**EXERCISE**. According to the lecture notes on structs and standard I/O, what does using typedef on a struct free us from doing?

**PAGE EXCERPT**.

┌────────

Lec 11 - Strcut & Standard I/O

Slides:

CS1010 AY24/25 S1 Lecture 11

Lecture Slides

Structure

Declaration

Just like a variable, a struct has a scope, and it follows the same rule as the scope of a variable (i.e., it is valid within the block it is declared in). Unlike declaration of a variable, it is common to declare a struct in the global scope, i.e., outside of any function, so that it is usable within the whole program.

struct module {
  char *code;
  char *title;
  long mc;
}

Initialization

Use the struct we have declared just now, here's an example to show the initialization of a struct.

struct module cs1010;
cs1010.code = "CS1010";
cs1010.title = "Programming Methodology";
cs1010.mc = 4;

Assigning a Structure Variable

We can assign one structure variable to another

struct module cs1010s = cs1010;

This assignment statement above is equivalent to assigning each member of the struct individually.

Declare Struct as a Type

Using typedef on struct frees us from typing the word struct every time. We can do so with either:

typedef struct module {
  char *code;
  char *title;
  long mc;
} module;

or

typedef struct {
  char *code;
  char *title;
  long mc;
} module;

In either case, we can just use module like any other type:

module cs1010e;

Standard I/O

printf

printf() takes in a variable number of arguments. For the first argument, it should be a format string containing one or more format specifiers, like %s. And the general format for the format modifier is:

%[flags][field_width][.precision][length_modifier]specifier

The specifier controls the interpretation of the argument. s for string, c for character, d for integer (base 10), f for floating-point number, p for pointer (base 16). We can additionally prepend this with length modifier. ld for long integer, lld for long long, and lf for double.

To format the output, we can prepend it with a number to indicate its field width, or minimum space used when printing. E.g., %3d will pad the number printed with space if the number printed is less than 3 digits. Adding a flag 0 in front, %03d, will pad the number with 0s if the number printed is less than 3 digits. For floating-point numbers, we can additionally control the precision, or the number of digits printed after the decimal point. e.g. %3.4lf will print a double to four decimal points. The first 3 indicates that if the whole floating point number (integer + floating parts + 1 for the .) is less than length 3, white spaces will be padded at front. Otherwise, nothing will be padded.

Some examples:

printf("%10.4lf\n", 10.0);
//   10.0000
printf("%3.4lf\n", 10.0);
//10.0000
printf("%3d\n", 10);
// 10
printf("%3d\n",10000);
//10000

Mismatch Number of Arguments

Since printf expects a variable number of arguments, you can pass it fewer arguments than expected and the code would still compile (with warnings). If you push ahead and run it anyway, printf will start to fetch arguments from the stack, pretending that it is there, causing weird things to happen.

Printing User Input

We should also never do this:

char *str = cs1010_read_word();
printf(str);

The reason is that we have no control over what the user would type as input: the user may type "%s" into the standard input, so the variable str now points to %s, which printf treats as a format modifier, and output the content of the stack! This is a huge security risk and is known as the externally-controlled format string vulnerability.

└────────

**INPUT DATA**.
┌────────

H 2.188 4.547 6
H 5.754 2.33 6.18
H 10.494 4.261 6.169
H 3.997 7.335 6.398
H 6.981 8.052 6.417
H 3.483 2.948 6.589
H 6.258 10.457 6.727
H 5.228 4.859 6.786
Si 1.007 4.577 6.898
H 1.956 8.568 7.009
H 10.335 1.802 7.178
N 3.734 6.919 7.282
Si 5.192 1.868 7.478
N 3.711 2.662 7.536
N 8.811 6.255 7.483
H 2.967 10.382 7.474
N 5.474 0.144 7.553
H 8.732 0.884 7.606
H 11.187 8.916 7.608
N 0.959 6.191 7.706
Si 7.428 7.49 7.714
N 8.138 0.096 7.828
Si 4.791 5.75 7.882
Si 2.231 7.385 7.867
N 10.335 8.554 8.019
N 1.193 3.546 8.275
Si 10.277 6.88 8.401
N 3.258 10.443 8.433
Si 10.619 2.415 8.501
N 6.178 6.616 8.522
Si 6.697 0.455 8.707
N 6.376 2.136 8.839
Si 2.889 3.427 8.774
Si 9.291 9.658 8.783
Si 8.696 4.95 8.914
N 7.897 8.588 8.904
N 9.094 3.269 8.985
N 3.942 4.813 9.137
N 2.371 7.853 9.543
Si 2.264 0.799 9.612
N 0.546 1.151 9.571
Si 3.479 9.262 9.633
Si 7.488 3.029 9.846
N 9.801 5.959 9.786
N 7.273 4.739 9.891
N 3.08 2.269 9.998
N 4.978 8.641 10.021
Si 6.636 8.922 10.033
Si 6.425 6.201 10.218
N 7.109 10.532 10.335
N 9.654 10.546 10.302
Si 3.943 5.087 10.828
N 3.422 10.563 10.796
Si 10.53 0.276 10.908
Si 1.966 7.077 11.109
N 7.039 7.594 11.084
N 5.013 6.293 11.245
N 2.318 5.346 11.29
N 7.744 2.45 11.479
Si 10.022 5.762 11.453
Si 8.439 10.341 11.492
Si 3.661 2.46 11.616
N 4.658 3.797 11.642
Si 4.697 7.949 11.631
N 0.973 9.692 11.619
N 11.108 7.06 11.745
N 10.511 4.127 11.842
N 3.033 7.999 12.147
N 4.74 1.257 12.178
Si 4.37 10.702 12.242
N 10.472 1.37 12.288
Si 9.402 2.787 12.336
Si 1.434 4.251 12.324
N 8.978 8.863 12.313
Si 10.651 8.58 12.431
Si 6.441 1.69 12.513
N 8.683 6.019 12.487
Si 7.952 7.528 12.493
N 2.216 2.721 12.571
H 4.936 4.064 12.599
N 5.283 9.281 12.601
N 7.384 0.34 12.905
Si 2.141 9.366 12.87
Si 1.286 1.401 13.201
H 8.625 5.355 13.257
N 2.942 10.851 13.292
H 5.441 9.16 13.597
H 7.775 10.535 13.658
N 8.957 3.323 13.883
N 1.443 5.071 13.923
N 0.855 8.811 13.881
N 6.18 2.459 14.125
N 7.194 7.63 14.102
H 3.479 5.656 14.196
N 5.484 3.612 14.358
H 9.675 3.857 14.378
H 8.401 2.775 14.518
H 6.595 5.619 14.525
C 2.478 5.607 14.6
H 0.951 8.151 14.641
N 0.33 5.181 14.706
N 0.817 1.746 14.862
C 6.735 6.628 14.889
N 7.263 8.771 14.871
H 9.8 0.563 15.204
O 3.84 8.725 15.243
C 6.273 1.8 15.309
H 6.777 0.851 15.415
C 10.538 1.238 15.612
N 1.606 2.526 15.67
C 5.221 3.568 15.656
C 0.777 5.769 15.798
N 2.101 6.061 15.782
N 6.496 7.046 16.115
C 6.838 8.357 16.05
H 4.687 4.36 16.16
N 5.692 2.468 16.285
C 3.642 8.819 16.373
H 10.852 5.997 16.627
C 0.991 2.452 16.831
N 10.607 1.667 16.854
H 6.767 9.026 16.894
H 1.359 2.985 17.695
H 3.037 0.823 17.869
O 11.032 8.378 17.861
C 1.427 8.549 18.012
Ru 3.295 8.867 18.233
H 5.683 10.464 18.269
C 3.793 7.026 18.474
C 2.549 0.216 18.623
O 4.08 5.933 18.635
H 1.555 0.526 18.92
C 5.172 9.841 18.995
C 3.954 10.345 19.548
H 5.796 9.191 19.597
C 3.252 9.443 20.404
H 2.268 9.721 20.76
H 3.822 8.778 21.041

A slab (C15H34N54O3RuSi31), relaxed in r2SCAN+rVV10 with the first 39 atoms held:
138
Lattice="10.7284 0 0 0.5929 10.8538 0 0 0 30" pbc="T T F"
H 2.188 4.547 6
H 5.754 2.33 6.18
H 10.494 4.261 6.169
H 3.997 7.335 6.398
H 6.981 8.052 6.417
H 3.483 2.948 6.589
H 6.258 10.457 6.727
H 5.228 4.859 6.786
Si 1.007 4.577 6.898
H 1.956 8.568 7.009
H 10.335 1.802 7.178
N 3.734 6.919 7.282
Si 5.192 1.868 7.478
N 3.711 2.662 7.536
N 8.811 6.255 7.483
H 2.967 10.382 7.474
N 5.474 0.144 7.553
H 8.732 0.884 7.606
H 11.187 8.916 7.608
N 0.959 6.191 7.706
Si 7.428 7.49 7.714
N 8.138 0.096 7.828
Si 4.791 5.75 7.882
Si 2.231 7.385 7.867
N 10.335 8.554 8.019
N 1.193 3.546 8.275
Si 10.277 6.88 8.401
N 3.258 10.443 8.433
Si 10.619 2.415 8.501
N 6.178 6.616 8.522
Si 6.697 0.455 8.707
N 6.376 2.136 8.839
Si 2.889 3.427 8.774
Si 9.291 9.658 8.783
Si 8.696 4.95 8.914
N 7.897 8.588 8.904
N 9.094 3.269 8.985
N 3.942 4.813 9.137
N 2.371 7.853 9.543
Si 2.269 0.801 9.617
N 0.551 1.143 9.554
Si 3.474 9.264 9.647
Si 7.49 3.028 9.838
N 9.806 5.956 9.767
N 7.27 4.737 9.882
N 3.072 2.274 10.015
N 4.974 8.644 10.018
Si 6.63 8.93 10.032
Si 6.422 6.196 10.216
N 7.105 10.54 10.335
N 9.652 10.55 10.297
Si 3.947 5.069 10.829
N 3.418 10.578 10.83
Si 10.537 0.267 10.883
Si 1.985 7.063 11.1
N 6.999 7.607 11.106
N 5.01 6.278 11.232
N 2.326 5.331 11.294
Si 10.044 5.749 11.417
N 7.761 2.444 11.464
Si 8.434 10.355 11.49
Si 3.659 2.45 11.64
N 4.657 3.781 11.642
Si 4.729 7.934 11.633
N 0.988 9.69 11.603
N 0.39 7.052 11.709
N 10.538 4.115 11.779
N 3.05 7.994 12.132
N 4.737 1.261 12.242
N 10.479 1.363 12.249
Si 9.426 2.79 12.287
Si 1.435 4.242 12.328
N 8.976 8.857 12.267
Si 4.383 10.691 12.28
N 8.671 5.981 12.394
Si 10.646 8.57 12.376
Si 6.452 1.72 12.53
Si 7.974 7.502 12.476
N 2.215 2.704 12.623
H 4.961 4.073 12.591
N 5.301 9.278 12.596
N 7.384 0.355 12.916
Si 2.137 9.323 12.872
Si 1.257 1.382 13.212
H 8.623 5.311 13.157
N 2.931 10.807 13.379
H 5.7 9.205 13.529
H 7.761 10.56 13.676
N 9.057 3.373 13.838
N 0.819 8.78 13.842
N 1.387 5.02 13.942
N 6.286 2.631 14.069
N 5.615 3.816 14.225
H 9.77 3.98 14.246
N 7.432 7.559 14.174
N 10.961 5.459 14.533
H 8.639 2.811 14.558
H 3.405 4.899 14.597
H 0.903 8.104 14.588
N 0.588 1.627 14.835
C 2.391 5.187 14.823
N 7.282 8.758 14.833
H 9.84 0.081 14.853
H 7.77 5.56 14.882
O 4.57 7.167 14.856
C 7.617 6.602 15.118
C 4.048 8.174 15.088
C 10.248 0.958 15.336
C 6.764 2.28 15.286
H 7.353 1.394 15.455
C 5.739 4.078 15.515
N 0.859 2.683 15.659
C 0.636 5.852 15.727
Ru 3.444 9.775 15.853
H 5.312 4.965 15.958
N 1.966 5.721 15.952
C 5.089 10.65 15.968
C 7.377 8.42 16.107
N 6.448 3.164 16.21
N 7.584 7.101 16.333
O 5.47 0.248 16.39
N 9.811 1.522 16.442
H 10.663 6.244 16.452
C 10.66 2.576 16.591
H 0.663 9.624 16.643
H 1.472 7.988 16.947
C 1.551 9.065 16.908
H 7.301 9.151 16.895
H 1.31 0.854 17.337
H 10.602 3.274 17.412
C 2.156 0.225 17.565
C 2.541 9.681 17.717
H 3.699 7.84 17.798
C 3.761 8.922 17.796
H 2.971 0.696 18.1
H 4.606 9.349 18.324
O 7.895 5.979 20.894
C 7.178 5.199 21.276

A slab (C14H34N54O2RuSi31), relaxed in r2SCAN+rVV10 with the first 39 atoms held:
136
Lattice="10.7284 0 0 0.5929 10.8538 0 0 0 30" pbc="T T F"
H 2.188 4.547 6
H 5.754 2.33 6.18
H 10.494 4.261 6.169
H 3.997 7.335 6.398
H 6.981 8.052 6.417
H 3.483 2.948 6.589
H 6.258 10.457 6.727
H 5.228 4.859 6.786
Si 1.007 4.577 6.898
H 1.956 8.568 7.009
H 10.335 1.802 7.178
N 3.734 6.919 7.282
Si 5.192 1.868 7.478
N 3.711 2.662 7.536
N 8.811 6.255 7.483
H 2.967 10.382 7.474
N 5.474 0.144 7.553
H 8.732 0.884 7.606
H 11.187 8.916 7.608
N 0.959 6.191 7.706
Si 7.428 7.49 7.714
N 8.138 0.096 7.828
Si 4.791 5.75 7.882
Si 2.231 7.385 7.867
N 10.335 8.554 8.019
N 1.193 3.546 8.275
Si 10.277 6.88 8.401
N 3.258 10.443 8.433
Si 10.619 2.415 8.501
N 6.178 6.616 8.522
Si 6.697 0.455 8.707
N 6.376 2.136 8.839
Si 2.889 3.427 8.774
Si 9.291 9.658 8.783
Si 8.696 4.95 8.914
N 7.897 8.588 8.904
N 9.094 3.269 8.985
N 3.942 4.813 9.137
N 2.371 7.853 9.543
Si 2.269 0.801 9.617
N 0.551 1.143 9.554
Si 3.474 9.264 9.647
Si 7.49 3.028 9.838
N 9.806 5.956 9.767
N 7.27 4.738 9.882
N 3.072 2.275 10.015
N 4.974 8.645 10.017
Si 6.63 8.931 10.032
Si 6.421 6.196 10.216
N 7.105 10.54 10.335
N 9.652 10.55 10.297
Si 3.947 5.069 10.829
N 3.418 10.578 10.83
Si 10.537 0.267 10.883
Si 1.985 7.063 11.101
N 6.996 7.608 11.107
N 5.01 6.277 11.231
N 2.326 5.331 11.293
Si 10.044 5.749 11.417
N 7.761 2.443 11.463
Si 8.434 10.354 11.49
Si 3.659 2.45 11.64
N 4.658 3.78 11.641
Si 4.731 7.934 11.633
N 0.988 9.69 11.603
N 0.391 7.052 11.709
N 10.538 4.115 11.778
N 3.051 7.995 12.131
N 4.737 1.261 12.242
N 10.479 1.364 12.249
Si 9.426 2.789 12.286
Si 1.435 4.242 12.327
N 8.976 8.856 12.265
Si 4.382 10.691 12.282
N 8.671 5.981 12.393
Si 10.647 8.57 12.376
Si 6.452 1.72 12.53
Si 7.974 7.501 12.476
N 2.215 2.704 12.623
H 4.964 4.074 12.59
N 5.3 9.279 12.596
N 7.384 0.354 12.915
Si 2.138 9.324 12.871
H 8.613 5.305 13.149
Si 1.257 1.382 13.213
N 2.93 10.807 13.379
H 5.707 9.208 13.527
H 7.761 10.56 13.676
N 9.057 3.376 13.836
N 0.819 8.78 13.842
N 1.387 5.02 13.941
N 6.288 2.633 14.067
N 5.622 3.822 14.22
H 9.771 3.982 14.243
N 7.435 7.56 14.174
N 10.962 5.459 14.532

└────────

**SOLUTION TO THIS TASK**. Typing the word struct every time.